» Activity:
List every person mentioned by name in the article on Biden campaigning for Harris, giving each name in the fullest form the article uses.

» Source extract:
┌──
Last year, Joe Biden became the first US president to join the picket lines in support of a strike. Time and again, the current occupant of the White House has described himself as the most pro-union president in the history of his country. Labor organizations had endorsed him before he handed the baton to Kamala Harris. On Monday, Biden took advantage of Labor Day to appear at a first campaign event alongside his vice president since she was proclaimed Democratic candidate, in Pittsburgh (Pennsylvania). Biden is aiming to help Harris with the non-college white worker vote, especially those of union employees. The president will also travel to two other key states this week: Michigan and Wisconsin.
Labor Day unofficially marks the home stretch of the November 5 election campaign, and the president has shown he is willing to travel to seek votes for his vice president. “I’ll be on the sidelines. I’ll do everything I can to help,” he said Monday. The boundary between official and electoral acts is somewhat blurred for incumbent presidents, and vice presidents. Monday’s event was classified as a campaign event, but on Thursday he will go to Wisconsin and on Friday to Michigan with the advantage that acts where Biden sells his administration are considered official, such as the one held with Harris in August outside Washington.
Pennsylvania, Wisconsin, and Michigan form what Democrats have dubbed “the blue wall.” Even if Harris loses Georgia, Nevada, and Arizona, she would win the presidency if she prevails in these three states in the so-called Rust Belt — the US industrial heartland, now somewhat in decline as a result of globalization — and in the rest of the states where Biden won in 2020.
Trump succeeded in 2016 in attracting many of the traditionally Democratic blue-collar voters and won Wisconsin, Michigan, and Pennsylvania, but Biden took back all three states in 2020. Post-election polls point to the incumbent president beating his Republican rival by more than 20 points among union workers.
The president continues to maintain good relations with union leaders he has cultivated over the years and they supported him when he was a candidate. Several of them have since called for a vote for Harris. Shawn Fain, leader of the United Auto Workers (UAW) union, called for a vote for the vice president at the Democratic convention two weeks ago. Biden also appealed Monday to his roots, having been born in Scranton, Pennsylvania’s eighth-largest city. In his appearances in Wisconsin and Michigan, he is expected to highlight the investments his administration has encouraged and the strong industrial job creation of recent years.
└──
» Data extract:
┌──
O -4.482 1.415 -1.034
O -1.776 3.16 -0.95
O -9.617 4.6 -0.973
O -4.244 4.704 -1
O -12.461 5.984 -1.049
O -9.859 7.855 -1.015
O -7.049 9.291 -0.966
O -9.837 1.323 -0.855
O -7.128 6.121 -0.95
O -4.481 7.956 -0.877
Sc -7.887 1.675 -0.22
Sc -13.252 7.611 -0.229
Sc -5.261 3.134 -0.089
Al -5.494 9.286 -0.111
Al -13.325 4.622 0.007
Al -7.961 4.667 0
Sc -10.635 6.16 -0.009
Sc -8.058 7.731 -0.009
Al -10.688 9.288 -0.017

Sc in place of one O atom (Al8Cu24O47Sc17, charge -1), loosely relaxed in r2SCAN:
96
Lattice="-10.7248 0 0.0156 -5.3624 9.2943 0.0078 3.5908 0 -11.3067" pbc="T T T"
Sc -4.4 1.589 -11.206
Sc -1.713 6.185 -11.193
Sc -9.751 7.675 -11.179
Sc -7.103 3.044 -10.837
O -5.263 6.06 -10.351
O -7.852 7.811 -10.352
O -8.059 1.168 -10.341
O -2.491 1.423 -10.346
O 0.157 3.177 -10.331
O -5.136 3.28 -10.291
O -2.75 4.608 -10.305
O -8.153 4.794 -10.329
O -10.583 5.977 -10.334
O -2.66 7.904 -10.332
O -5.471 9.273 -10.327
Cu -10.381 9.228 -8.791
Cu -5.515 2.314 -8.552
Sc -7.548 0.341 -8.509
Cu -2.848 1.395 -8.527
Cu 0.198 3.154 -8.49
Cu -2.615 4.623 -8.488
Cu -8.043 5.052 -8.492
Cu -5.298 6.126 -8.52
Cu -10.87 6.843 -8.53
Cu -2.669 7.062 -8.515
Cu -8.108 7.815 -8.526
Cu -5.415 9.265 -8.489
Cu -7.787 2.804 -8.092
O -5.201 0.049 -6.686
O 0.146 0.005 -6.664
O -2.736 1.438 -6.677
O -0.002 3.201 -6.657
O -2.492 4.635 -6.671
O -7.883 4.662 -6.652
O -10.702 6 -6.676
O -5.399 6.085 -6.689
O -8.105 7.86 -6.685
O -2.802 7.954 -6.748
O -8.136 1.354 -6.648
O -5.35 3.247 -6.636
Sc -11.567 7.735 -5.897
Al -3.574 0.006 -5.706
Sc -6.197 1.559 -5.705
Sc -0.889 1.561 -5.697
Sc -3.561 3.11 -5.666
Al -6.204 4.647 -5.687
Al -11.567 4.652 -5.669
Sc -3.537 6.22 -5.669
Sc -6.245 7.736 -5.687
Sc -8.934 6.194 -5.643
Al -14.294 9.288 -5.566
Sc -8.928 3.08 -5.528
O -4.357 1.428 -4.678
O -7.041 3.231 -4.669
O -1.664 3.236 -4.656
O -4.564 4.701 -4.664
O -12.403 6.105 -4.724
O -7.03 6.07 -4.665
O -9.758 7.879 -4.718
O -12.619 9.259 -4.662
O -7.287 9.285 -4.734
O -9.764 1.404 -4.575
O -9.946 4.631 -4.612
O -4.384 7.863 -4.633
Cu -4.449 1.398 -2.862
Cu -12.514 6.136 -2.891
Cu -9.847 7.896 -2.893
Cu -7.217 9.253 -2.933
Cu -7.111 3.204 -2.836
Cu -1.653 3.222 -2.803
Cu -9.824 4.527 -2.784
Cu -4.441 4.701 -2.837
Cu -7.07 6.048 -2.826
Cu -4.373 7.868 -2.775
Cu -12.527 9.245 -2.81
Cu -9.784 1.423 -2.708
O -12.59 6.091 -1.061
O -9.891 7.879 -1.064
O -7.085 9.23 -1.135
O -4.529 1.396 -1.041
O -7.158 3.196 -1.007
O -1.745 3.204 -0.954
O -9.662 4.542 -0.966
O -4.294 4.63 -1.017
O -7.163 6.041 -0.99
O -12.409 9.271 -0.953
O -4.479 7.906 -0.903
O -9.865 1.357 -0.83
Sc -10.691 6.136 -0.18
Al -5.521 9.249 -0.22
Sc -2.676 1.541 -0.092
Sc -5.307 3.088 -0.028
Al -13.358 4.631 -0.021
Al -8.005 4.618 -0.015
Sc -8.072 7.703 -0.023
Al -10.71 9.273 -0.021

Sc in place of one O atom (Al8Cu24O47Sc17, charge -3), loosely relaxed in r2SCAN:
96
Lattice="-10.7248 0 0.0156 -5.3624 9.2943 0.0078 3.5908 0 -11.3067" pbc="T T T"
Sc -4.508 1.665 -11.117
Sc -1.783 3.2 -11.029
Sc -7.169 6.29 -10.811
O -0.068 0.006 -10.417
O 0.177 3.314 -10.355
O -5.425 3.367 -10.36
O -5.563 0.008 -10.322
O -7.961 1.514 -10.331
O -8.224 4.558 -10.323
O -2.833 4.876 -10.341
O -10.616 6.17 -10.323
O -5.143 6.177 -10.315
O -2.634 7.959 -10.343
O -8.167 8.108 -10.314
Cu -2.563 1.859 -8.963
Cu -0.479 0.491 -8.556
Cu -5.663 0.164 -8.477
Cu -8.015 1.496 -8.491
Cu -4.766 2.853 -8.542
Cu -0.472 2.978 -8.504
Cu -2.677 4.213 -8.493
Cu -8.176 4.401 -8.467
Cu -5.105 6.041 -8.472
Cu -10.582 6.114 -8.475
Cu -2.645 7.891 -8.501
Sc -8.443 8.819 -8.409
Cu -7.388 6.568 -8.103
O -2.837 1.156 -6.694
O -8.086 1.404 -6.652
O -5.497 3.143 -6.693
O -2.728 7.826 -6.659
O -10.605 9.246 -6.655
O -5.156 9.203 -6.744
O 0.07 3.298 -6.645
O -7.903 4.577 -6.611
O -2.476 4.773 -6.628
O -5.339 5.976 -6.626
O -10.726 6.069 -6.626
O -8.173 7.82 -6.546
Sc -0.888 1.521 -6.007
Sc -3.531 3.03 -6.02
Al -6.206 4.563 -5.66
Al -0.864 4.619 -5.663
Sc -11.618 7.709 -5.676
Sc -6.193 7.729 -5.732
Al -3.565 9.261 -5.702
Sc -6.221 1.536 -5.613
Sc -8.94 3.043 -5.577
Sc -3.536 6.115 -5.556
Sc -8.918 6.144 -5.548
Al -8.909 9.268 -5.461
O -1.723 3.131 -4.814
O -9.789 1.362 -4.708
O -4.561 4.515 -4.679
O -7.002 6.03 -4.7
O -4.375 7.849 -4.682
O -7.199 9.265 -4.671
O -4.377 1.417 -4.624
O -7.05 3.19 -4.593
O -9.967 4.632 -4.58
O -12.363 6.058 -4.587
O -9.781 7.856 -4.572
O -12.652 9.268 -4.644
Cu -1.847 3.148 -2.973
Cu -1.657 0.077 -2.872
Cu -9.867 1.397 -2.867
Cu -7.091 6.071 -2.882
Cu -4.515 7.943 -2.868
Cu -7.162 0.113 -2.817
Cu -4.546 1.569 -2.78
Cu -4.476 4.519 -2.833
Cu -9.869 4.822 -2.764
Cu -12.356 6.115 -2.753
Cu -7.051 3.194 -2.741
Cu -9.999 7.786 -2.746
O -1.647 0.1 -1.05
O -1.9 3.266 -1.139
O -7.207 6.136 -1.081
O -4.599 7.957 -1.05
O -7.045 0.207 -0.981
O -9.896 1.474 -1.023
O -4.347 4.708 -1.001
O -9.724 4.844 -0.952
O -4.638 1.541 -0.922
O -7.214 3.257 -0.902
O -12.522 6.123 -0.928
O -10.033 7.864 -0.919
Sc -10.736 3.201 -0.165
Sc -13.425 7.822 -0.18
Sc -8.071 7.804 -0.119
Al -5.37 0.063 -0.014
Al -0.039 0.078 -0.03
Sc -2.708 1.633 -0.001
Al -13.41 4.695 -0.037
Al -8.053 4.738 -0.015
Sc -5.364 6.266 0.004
└──
» Task result:
Joe Biden
Kamala Harris
Trump
Shawn Fain